* [Exercise requirements]:
(1) According to the article on foreign financing and investment in Egypt, who is Ditte Juul Joergensen?
(2) For each statement, say whether it agrees with the article on foreign financing and investment in Egypt, answering yes or no and quoting the words that decide it: (a) Around half of the deals being signed were in the energy sector. (b) A new government has already been appointed. (c) Fertilizer and chemical plants have been halting production because of gas shortages.

* [Passage for review]:

Sisi said the conference came at “critical time” in light of successive international and regional crises that he said required coordination between Europe and Egypt. 

Speakers at the event focused on Egypt’s strategic location between Europe, the Middle East and Africa, and its potential for exporting clean energy and providing inexpensive skilled labor for European companies looking to “nearshore,” or basing operations close to home markets. 

About half of the deals being signed were in the energy sector, said Ditte Juul Joergensen, director general of the European Commission’s energy department. 

European companies looking to invest were also in sectors including water management, construction, chemicals, shipping and aviation, von der Leyen said. 

WINDFALL 

Egypt has received a windfall of foreign financing and pledges this year from the UAE, the International Monetary Fund and the World Bank as well as the EU. 

That eased a long-running foreign currency crisis and prompted commitments to reforms including a more flexible exchange rate, controls on off-budget spending and the scaling back of the powerful role of the state and the military in the economy. 

Such pledges have done little to invigorate the private sector in the past. In a sign of continuing challenges, Egypt is experiencing routine power cuts, and fertilizer and chemical plants have been halting production because of gas shortages. 

Businesspeople and diplomats say there is little transparency about how economic strategy is determined. A new government is yet to be appointed nearly four weeks after the resignation of the current cabinet was announced. 

Egyptian officials say they are doing their best to manage external pressures and provide for a growing population of 106 million. 

Von der Leyen travelled to Cairo as she seeks approval from the European Parliament for a second five-year term as Commission president. 

EU leaders agreed to nominate the German on June 27 but the secret ballot vote at the parliament is widely seen as a trickier proposition.

* [Record extracts]:
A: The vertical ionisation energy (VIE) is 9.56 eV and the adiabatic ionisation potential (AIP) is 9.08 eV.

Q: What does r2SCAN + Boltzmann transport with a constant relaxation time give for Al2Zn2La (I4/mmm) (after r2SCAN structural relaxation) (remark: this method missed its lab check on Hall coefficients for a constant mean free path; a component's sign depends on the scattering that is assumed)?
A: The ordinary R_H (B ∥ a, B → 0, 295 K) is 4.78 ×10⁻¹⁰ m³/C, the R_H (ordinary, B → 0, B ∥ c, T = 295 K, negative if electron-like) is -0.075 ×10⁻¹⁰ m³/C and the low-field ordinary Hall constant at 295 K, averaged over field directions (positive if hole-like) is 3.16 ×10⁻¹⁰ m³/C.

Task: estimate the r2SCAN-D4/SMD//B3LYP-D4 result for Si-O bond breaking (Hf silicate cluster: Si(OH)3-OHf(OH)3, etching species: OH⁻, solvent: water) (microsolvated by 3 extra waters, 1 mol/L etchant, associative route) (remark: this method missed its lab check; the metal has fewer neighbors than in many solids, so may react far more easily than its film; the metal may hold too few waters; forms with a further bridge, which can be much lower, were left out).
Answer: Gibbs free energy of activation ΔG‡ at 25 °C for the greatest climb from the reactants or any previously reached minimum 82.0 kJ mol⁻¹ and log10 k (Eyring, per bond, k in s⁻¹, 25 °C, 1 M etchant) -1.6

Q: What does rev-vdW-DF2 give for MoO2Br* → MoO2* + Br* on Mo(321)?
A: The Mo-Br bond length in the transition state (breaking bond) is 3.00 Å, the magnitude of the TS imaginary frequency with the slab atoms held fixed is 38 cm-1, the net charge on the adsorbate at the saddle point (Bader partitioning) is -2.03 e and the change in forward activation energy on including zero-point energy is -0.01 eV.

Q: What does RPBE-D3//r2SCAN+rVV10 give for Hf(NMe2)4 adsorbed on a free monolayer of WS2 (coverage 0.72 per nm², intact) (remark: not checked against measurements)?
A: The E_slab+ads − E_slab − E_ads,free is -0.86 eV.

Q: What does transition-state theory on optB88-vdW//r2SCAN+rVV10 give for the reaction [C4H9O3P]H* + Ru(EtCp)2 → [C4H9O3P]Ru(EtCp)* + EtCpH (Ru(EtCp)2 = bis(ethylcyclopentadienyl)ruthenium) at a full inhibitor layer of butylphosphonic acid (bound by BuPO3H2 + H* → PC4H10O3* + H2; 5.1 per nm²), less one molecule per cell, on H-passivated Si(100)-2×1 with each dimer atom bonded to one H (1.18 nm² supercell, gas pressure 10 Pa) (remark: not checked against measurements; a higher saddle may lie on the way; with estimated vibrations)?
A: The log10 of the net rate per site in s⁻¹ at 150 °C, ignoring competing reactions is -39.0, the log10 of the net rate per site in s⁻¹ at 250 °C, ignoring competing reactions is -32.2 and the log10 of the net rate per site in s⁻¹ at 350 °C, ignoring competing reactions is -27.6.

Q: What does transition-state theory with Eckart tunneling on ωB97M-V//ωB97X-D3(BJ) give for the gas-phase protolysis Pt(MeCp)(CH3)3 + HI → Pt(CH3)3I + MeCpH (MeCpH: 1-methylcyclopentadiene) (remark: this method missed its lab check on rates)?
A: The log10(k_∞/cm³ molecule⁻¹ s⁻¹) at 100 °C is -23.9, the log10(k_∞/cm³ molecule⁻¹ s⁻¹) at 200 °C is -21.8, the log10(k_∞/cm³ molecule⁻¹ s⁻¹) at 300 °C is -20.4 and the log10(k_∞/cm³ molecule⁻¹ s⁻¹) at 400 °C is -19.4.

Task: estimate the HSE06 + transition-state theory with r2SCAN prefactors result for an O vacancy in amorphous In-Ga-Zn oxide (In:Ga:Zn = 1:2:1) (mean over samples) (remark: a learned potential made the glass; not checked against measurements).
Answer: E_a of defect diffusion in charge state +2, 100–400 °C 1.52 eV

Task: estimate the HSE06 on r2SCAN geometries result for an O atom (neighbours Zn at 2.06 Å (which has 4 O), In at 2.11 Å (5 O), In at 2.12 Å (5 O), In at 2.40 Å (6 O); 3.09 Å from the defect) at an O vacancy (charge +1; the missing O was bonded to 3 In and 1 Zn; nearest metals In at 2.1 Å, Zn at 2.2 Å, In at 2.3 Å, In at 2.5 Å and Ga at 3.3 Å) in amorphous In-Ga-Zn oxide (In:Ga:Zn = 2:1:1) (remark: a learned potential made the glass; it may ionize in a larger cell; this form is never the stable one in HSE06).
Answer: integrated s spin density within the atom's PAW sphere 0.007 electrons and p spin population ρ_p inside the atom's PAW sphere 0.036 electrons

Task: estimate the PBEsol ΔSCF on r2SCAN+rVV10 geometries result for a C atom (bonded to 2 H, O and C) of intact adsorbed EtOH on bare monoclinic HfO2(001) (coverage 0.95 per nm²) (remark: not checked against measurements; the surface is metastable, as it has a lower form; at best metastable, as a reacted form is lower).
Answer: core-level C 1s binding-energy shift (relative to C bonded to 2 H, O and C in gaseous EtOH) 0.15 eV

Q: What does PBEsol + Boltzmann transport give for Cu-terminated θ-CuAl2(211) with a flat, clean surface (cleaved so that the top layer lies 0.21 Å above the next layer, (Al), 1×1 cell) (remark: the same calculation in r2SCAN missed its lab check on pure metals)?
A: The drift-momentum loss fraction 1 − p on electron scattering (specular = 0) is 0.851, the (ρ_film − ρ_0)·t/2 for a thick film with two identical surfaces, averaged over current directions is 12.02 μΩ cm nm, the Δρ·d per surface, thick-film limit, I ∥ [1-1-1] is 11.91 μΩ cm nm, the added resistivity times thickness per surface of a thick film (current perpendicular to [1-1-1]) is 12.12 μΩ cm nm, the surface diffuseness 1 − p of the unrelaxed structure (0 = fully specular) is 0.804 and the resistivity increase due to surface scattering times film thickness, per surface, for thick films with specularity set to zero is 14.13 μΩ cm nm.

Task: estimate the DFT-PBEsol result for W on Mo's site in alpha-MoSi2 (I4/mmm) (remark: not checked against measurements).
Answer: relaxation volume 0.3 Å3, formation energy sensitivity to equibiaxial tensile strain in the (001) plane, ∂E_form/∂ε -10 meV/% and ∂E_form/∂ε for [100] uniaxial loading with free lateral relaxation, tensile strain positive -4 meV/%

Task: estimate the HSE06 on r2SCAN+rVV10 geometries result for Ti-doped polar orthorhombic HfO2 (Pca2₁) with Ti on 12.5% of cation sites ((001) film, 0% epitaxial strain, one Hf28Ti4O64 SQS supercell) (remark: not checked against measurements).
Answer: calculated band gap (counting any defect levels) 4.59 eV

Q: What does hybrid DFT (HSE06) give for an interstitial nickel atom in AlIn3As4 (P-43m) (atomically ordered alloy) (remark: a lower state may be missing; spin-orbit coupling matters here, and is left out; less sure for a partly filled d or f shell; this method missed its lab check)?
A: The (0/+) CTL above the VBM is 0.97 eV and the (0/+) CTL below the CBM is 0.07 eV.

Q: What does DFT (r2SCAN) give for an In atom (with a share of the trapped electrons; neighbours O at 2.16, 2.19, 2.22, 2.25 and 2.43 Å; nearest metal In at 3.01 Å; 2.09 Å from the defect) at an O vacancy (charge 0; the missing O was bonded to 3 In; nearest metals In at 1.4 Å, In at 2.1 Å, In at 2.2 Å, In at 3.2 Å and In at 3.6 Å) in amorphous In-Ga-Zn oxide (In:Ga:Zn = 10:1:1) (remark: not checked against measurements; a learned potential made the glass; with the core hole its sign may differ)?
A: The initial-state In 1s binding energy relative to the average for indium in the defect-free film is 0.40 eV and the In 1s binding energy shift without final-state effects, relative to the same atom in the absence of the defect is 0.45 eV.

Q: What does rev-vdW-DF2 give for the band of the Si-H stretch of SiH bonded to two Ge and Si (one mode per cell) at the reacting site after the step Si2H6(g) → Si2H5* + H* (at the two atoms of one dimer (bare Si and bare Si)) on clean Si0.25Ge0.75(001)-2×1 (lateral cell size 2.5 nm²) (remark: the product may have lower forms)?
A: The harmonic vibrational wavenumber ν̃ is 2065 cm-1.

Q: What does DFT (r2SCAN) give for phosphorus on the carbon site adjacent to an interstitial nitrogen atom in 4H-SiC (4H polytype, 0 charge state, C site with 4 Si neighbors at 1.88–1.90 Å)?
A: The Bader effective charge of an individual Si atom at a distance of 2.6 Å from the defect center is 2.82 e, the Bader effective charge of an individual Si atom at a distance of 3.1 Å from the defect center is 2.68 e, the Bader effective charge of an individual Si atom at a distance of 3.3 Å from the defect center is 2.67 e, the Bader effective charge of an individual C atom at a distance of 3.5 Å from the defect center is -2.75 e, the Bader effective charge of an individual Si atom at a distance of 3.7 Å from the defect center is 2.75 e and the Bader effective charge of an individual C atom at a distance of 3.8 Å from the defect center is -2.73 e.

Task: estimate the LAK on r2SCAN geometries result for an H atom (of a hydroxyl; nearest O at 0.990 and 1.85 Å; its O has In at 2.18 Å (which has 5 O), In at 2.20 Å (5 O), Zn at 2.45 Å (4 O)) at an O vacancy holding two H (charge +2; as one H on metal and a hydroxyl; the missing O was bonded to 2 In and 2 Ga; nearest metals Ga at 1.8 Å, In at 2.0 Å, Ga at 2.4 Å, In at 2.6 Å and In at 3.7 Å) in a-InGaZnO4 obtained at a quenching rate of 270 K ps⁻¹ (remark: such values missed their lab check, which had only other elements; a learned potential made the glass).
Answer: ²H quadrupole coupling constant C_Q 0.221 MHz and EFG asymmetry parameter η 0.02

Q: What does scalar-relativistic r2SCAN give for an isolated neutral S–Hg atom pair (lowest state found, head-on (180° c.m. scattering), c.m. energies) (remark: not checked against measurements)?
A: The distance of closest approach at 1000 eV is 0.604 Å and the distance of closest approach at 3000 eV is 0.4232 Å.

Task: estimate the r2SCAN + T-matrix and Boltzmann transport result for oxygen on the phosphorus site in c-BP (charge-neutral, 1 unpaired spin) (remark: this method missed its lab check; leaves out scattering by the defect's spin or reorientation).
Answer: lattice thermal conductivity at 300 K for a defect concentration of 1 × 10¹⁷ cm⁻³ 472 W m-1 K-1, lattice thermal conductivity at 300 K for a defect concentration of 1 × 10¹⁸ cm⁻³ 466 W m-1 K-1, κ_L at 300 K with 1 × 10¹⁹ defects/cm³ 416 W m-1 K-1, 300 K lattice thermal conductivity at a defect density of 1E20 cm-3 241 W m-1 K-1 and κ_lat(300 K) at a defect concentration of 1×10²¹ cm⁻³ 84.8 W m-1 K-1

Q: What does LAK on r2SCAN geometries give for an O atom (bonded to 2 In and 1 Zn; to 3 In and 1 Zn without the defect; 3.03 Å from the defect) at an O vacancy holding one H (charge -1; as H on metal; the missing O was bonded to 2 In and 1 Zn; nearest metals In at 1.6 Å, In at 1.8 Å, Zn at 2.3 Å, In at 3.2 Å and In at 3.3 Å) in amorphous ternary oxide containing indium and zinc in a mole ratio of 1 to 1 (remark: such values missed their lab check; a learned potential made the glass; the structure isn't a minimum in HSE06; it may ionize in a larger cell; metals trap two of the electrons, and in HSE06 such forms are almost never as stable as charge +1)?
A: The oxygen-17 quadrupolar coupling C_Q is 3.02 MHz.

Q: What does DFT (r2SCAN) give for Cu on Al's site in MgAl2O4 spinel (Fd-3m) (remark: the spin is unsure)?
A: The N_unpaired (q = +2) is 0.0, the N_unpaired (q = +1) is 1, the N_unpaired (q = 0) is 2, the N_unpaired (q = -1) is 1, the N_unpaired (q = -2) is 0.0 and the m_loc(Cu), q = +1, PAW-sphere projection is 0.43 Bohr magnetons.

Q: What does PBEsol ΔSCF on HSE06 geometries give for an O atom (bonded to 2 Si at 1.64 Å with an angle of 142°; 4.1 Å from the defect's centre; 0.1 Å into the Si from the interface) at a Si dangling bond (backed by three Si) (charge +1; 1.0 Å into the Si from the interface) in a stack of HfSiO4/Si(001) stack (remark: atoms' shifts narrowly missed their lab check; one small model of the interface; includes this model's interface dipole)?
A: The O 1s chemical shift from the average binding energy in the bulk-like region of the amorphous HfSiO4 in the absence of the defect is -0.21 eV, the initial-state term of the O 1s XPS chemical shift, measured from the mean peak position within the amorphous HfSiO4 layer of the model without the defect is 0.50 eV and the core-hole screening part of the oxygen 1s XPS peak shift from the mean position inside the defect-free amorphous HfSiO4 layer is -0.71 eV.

* [Outputs by task]:
(1) Director general of the European Commission's energy department.

(2) (a) Yes: "About half of the deals being signed were in the energy sector". (b) No: "A new government is yet to be appointed". (c) Yes: "fertilizer and chemical plants have been halting production because of gas shortages".